Abdel Razek Al-Shuwekhi
4 Min Read
New training programme seeks 15% return in tourism labour in one year. (AFP Photo)

Investors in the tourism field said the peak in the food prices has hit hotels, from September until the first week of October, raising the operating costs by 20%-25%.

This limits the hotels’ ability to enhance the quality of the services provided to guests, the investors said.

According to the investors, the touristic areas in Sinai and the south of the Red Sea have the highest operating costs in comparison to other areas, especially in Greater Cairo, Alexandria, or Luxor and Aswan.

Head of the Tourism Investors Association in South SinaiHesham Ali, said the first week of October has witnessed the peak of the operating cost increase, especially due to the increase in food prices. The majority of hotels in Sinai buy their food needs from inland, which further heightens costs due to the increase in the transportation cost.

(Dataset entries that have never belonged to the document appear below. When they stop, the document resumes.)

Q: What does DFT-r2SCAN give for the Ba<sub>3</sub>BiO<sub>6</sub> (1 0 -1) surface (P2<sub>1</sub>/c, #14) (outermost layer O, subsurface O and O)?
A: The surface formation energy is 0.28 J m⁻².

Task: estimate the r2SCAN with HSE06 band edges result for the Va<sub>Ru</sub> defect in BiRuSe (P2<sub>1</sub>/c, #14) (optimal growth conditions for forming the defect) (remark: further charges may be stable).
Answer: ΔH<sub>f</sub> (E<sub>F</sub> = E<sub>VBM</sub> + E<sub>g</sub>/2) 1.68 eV

Task: estimate the r2SCAN with HSE06 band edges result for the Va<sub>Zn</sub> defect in CdZn<sub>4</sub>S<sub>5</sub> (P3m1, #156) (Wyckoff position 1b at (1/3, 2/3, 0.1), growth conditions that minimize the defect formation energy) (remark: further charges may be stable).
Answer: E<sub>f</sub>(q = +2, E<sub>F</sub> = E<sub>VBM</sub>) 2.01 eV, E<sub>f</sub>(q = +1, E<sub>F</sub> = E<sub>VBM</sub>) 2.75 eV, E<sub>f</sub>(q = 0, E<sub>F</sub> = E<sub>VBM</sub>) 2.55 eV, E<sub>f</sub>(q = -1, E<sub>F</sub> = E<sub>VBM</sub>) 2.65 eV and E<sub>f</sub>(q = -2, E<sub>F</sub> = E<sub>VBM</sub>) 3.62 eV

The rise in prices of tourism industry inputs in Sharm El-Sheikh amounted to 23%, according to Ali, while it reached 25% in the areas of Nuweiba, Taba, and Dahab.

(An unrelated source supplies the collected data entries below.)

Calculated properties

Boltzmann equation in r²SCAN run on triclinic LuMoO4 (P-1, #2), temperature: 300 finished: r2SCAN direction-averaged lattice thermal conductivity κL at 300 K = 7.75 W/m·K, lowest directional κL at 300 K (r2SCAN, phonon BTE) = 5.56 W/m·K, ratio of largest to smallest principal lattice thermal conductivity at 300 K from the phonon Boltzmann equation at the r²SCAN level = 1.76, average relative linewidth ⟨Γ/ω⟩ at 300 K from the r2SCAN phonon Boltzmann equation = 1.60 %, wave-like tunneling fraction of the lattice thermal conductivity at 300 K from the Boltzmann transport equation with r2SCAN = 3.18 %
Boltzmann equation in r²SCAN run on rhombohedral Li2ZnMnF6 (R3, #146), temperature: 300 (remark: without scattering by spins) finished: r2SCAN direction-averaged lattice thermal conductivity κL at 300 K = 2.72 W/m·K, lowest directional κL at 300 K (r2SCAN, phonon BTE) = 2.69 W/m·K, ratio of largest to smallest principal lattice thermal conductivity at 300 K from the phonon Boltzmann equation at the r²SCAN level = 1.03
Boltzmann equation in r²SCAN run on monoclinic AgGaTeSe (Cc, #9), temperature: 300 finished: r2SCAN direction-averaged lattice thermal conductivity κL at 300 K = 1.09 W/m·K, lowest directional κL at 300 K (r2SCAN, phonon BTE) = 1.03 W/m·K, ratio of largest to smallest principal lattice thermal conductivity at 300 K from the phonon Boltzmann equation at the r²SCAN level = 1.10, average relative linewidth ⟨Γ/ω⟩ at 300 K from the r2SCAN phonon Boltzmann equation = 4.12 %, wave-like tunneling fraction of the lattice thermal conductivity at 300 K from the Boltzmann transport equation with r2SCAN = 8.72 %
Boltzmann equation in r²SCAN run on monoclinic Gd3As2Te (C2/m, #12), temperature: 300 (remark: without scattering by electrons or spins; metallic, and in good metals electrons carry most of the heat; the lattice part leaves out scattering by electrons, so may be too high) finished: r2SCAN direction-averaged lattice thermal conductivity κL at 300 K = 9.25 W/m·K, lowest directional κL at 300 K (r2SCAN, phonon BTE) = 8.62 W/m·K, ratio of largest to smallest principal lattice thermal conductivity at 300 K from the phonon Boltzmann equation at the r²SCAN level = 1.15
Boltzmann equation in r²SCAN run on monoclinic ZnSiAsP (Cc, #9), temperature: 300 finished: r2SCAN direction-averaged lattice thermal conductivity κL at 300 K = 22.49 W/m·K, lowest directional κL at 300 K (r2SCAN, phonon BTE) = 20.77 W/m·K, ratio of largest to smallest principal lattice thermal conductivity at 300 K from the phonon Boltzmann equation at the r²SCAN level = 1.20, average relative linewidth ⟨Γ/ω⟩ at 300 K from the r2SCAN phonon Boltzmann equation = 0.70 %, wave-like tunneling fraction of the lattice thermal conductivity at 300 K from the Boltzmann transport equation with r2SCAN = 0.29 %
Boltzmann equation in r²SCAN run on orthorhombic Mg2ZnS3 (Cmc21, #36), temperature: 300 finished: r2SCAN direction-averaged lattice thermal conductivity κL at 300 K = 14.1 W/m·K, lowest directional κL at 300 K (r2SCAN, phonon BTE) = 12.75 W/m·K, ratio of largest to smallest principal lattice thermal conductivity at 300 K from the phonon Boltzmann equation at the r²SCAN level = 1.25, average relative linewidth ⟨Γ/ω⟩ at 300 K from the r2SCAN phonon Boltzmann equation = 0.87 %, wave-like tunneling fraction of the lattice thermal conductivity at 300 K from the Boltzmann transport equation with r2SCAN = 1.18 %
Boltzmann equation in r²SCAN run on Y2ZrO5 (Cmcm), temperature: 300 finished: r2SCAN direction-averaged lattice thermal conductivity κL at 300 K = 11.29 W/m·K, lowest directional κL at 300 K (r2SCAN, phonon BTE) = 8.60 W/m·K, ratio of largest to smallest principal lattice thermal conductivity at 300 K from the phonon Boltzmann equation at the r²SCAN level = 1.57, average relative linewidth ⟨Γ/ω⟩ at 300 K from the r2SCAN phonon Boltzmann equation = 1.78 %, wave-like tunneling fraction of the lattice thermal conductivity at 300 K from the Boltzmann transport equation with r2SCAN = 3.84 %
Boltzmann equation in r²SCAN run on orthorhombic CdAsP (Pna21, #33), temperature: 300 finished: r2SCAN direction-averaged lattice thermal conductivity κL at 300 K = 6.15 W/m·K, lowest directional κL at 300 K (r2SCAN, phonon BTE) = 5.44 W/m·K, ratio of largest to smallest principal lattice thermal conductivity at 300 K from the phonon Boltzmann equation at the r²SCAN level = 1.20, average relative linewidth ⟨Γ/ω⟩ at 300 K from the r2SCAN phonon Boltzmann equation = 1.28 %, wave-like tunneling fraction of the lattice thermal conductivity at 300 K from the Boltzmann transport equation with r2SCAN = 0.94 %
Boltzmann equation in r²SCAN run on orthorhombic Zn3SeS2 (Imm2, #44), temperature: 300 finished: r2SCAN direction-averaged lattice thermal conductivity κL at 300 K = 20.48 W/m·K, lowest directional κL at 300 K (r2SCAN, phonon BTE) = 19.31 W/m·K, ratio of largest to smallest principal lattice thermal conductivity at 300 K from the phonon Boltzmann equation at the r²SCAN level = 1.12, average relative linewidth ⟨Γ/ω⟩ at 300 K from the r2SCAN phonon Boltzmann equation = 1.45 %, wave-like tunneling fraction of the lattice thermal conductivity at 300 K from the Boltzmann transport equation with r2SCAN = 0.75 %
Boltzmann equation in r²SCAN run on monoclinic Y3GaS2 (C2/m, #12), temperature: 300 (remark: without scattering by electrons; metallic, and in good metals electrons carry most of the heat; the lattice part leaves out scattering by electrons, so may be too high) finished: r2SCAN direction-averaged lattice thermal conductivity κL at 300 K = 7.9 W/m·K, lowest directional κL at 300 K (r2SCAN, phonon BTE) = 6.81 W/m·K, ratio of largest to smallest principal lattice thermal conductivity at 300 K from the phonon Boltzmann equation at the r²SCAN level = 1.31
Boltzmann equation in r²SCAN run on monoclinic Ba2ZnTeO6 (C2/m, #12), temperature: 300 finished: r2SCAN direction-averaged lattice thermal conductivity κL at 300 K = 1.3 W/m·K, lowest directional κL at 300 K (r2SCAN, phonon BTE) = 1.16 W/m·K, ratio of largest to smallest principal lattice thermal conductivity at 300 K from the phonon Boltzmann equation at the r²SCAN level = 1.23, average relative linewidth ⟨Γ/ω⟩ at 300 K from the r2SCAN phonon Boltzmann equation = 5.28 %, wave-like tunneling fraction of the lattice thermal conductivity at 300 K from the Boltzmann transport equation with r2SCAN = 32.51 %
Boltzmann equation in r²SCAN run on monoclinic CdAl4Sb4S (Cm, #8), temperature: 300 finished: r2SCAN direction-averaged lattice thermal conductivity κL at 300 K = 7.72 W/m·K, lowest directional κL at 300 K (r2SCAN, phonon BTE) = 6.32 W/m·K, ratio of largest to smallest principal lattice thermal conductivity at 300 K from the phonon Boltzmann equation at the r²SCAN level = 1.56, average relative linewidth ⟨Γ/ω⟩ at 300 K from the r2SCAN phonon Boltzmann equation = 0.74 %, wave-like tunneling fraction of the lattice thermal conductivity at 300 K from the Boltzmann transport equation with r2SCAN = 0.61 %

According to Ali, the current occupancy rates in Sharm El-Sheikh fluctuate, ranging from 32% to 48%. However, he said: “In the rest of the cities, especially Nuweiba and Taba, God help the hotels there.”

The Central Agency for Public Mobilization and Statistics (CAPMAS) reported that inflation last September rose to 9.4%, its highest since September 2014.

Adel El-Seadi, a fruit and vegetable merchant supplying food to hotels in the Red Sea, said the prices of the fruits and vegetables witnessed an increase of more than 20% during the last Eid El-Adha, which pushed many hotels to limit their consumption of the contracted amounts.

He added that “hotels in Hurghada are the highest in terms of the contracts with the vegetables and fruits suppliers in comparison with the other areas in the Red Sea”.

He said many hotels have been indebted to suppliers over the last two years, due to the crisis facing tourism over the last four years.

According to El-Seadi, the number of hotels he has contracted with decreased from 20 hotels before 25 January 2011 to about five hotels now.

Head of the Tourism Investors Association in Marsa Alam, Adel Radi, said the increase in operating costs add to the financial burdens on hotels in light of the current circumstances facing tourism in Egypt.

Radi added that the increase in operating costs demands an increase in occupancy rates in order to balance between the costs and profits. If occupancy rates decrease to less than 40%, hotels will incur heavy losses.

The increases are not limited to food prices only, according to Member of the Egyptian Chamber of Hotels, Abd El Rahman El Anwar, who noted that “the increases include energy costs and salaries”.

He added that salaries increased by more than 30%, in spite of the decline in average occupancy rates, and the increase in operating costs over the last four years.

Egypt’s tourism income in the first eight months of the current year amounted to $4.6m, marking a 5% growth rate in comparison with the same period last year.

Radi said the contracts conducted with the hotels in Europe are in dollars, while the foreign currencies and the pound exchange rates fluctuate radically, which significantly increases the sector’s losses.

“Hotels should achieve profit growth with the decrease in the pound’s exchange rate against other foreign currencies. However, in reality that does not happen,” he said.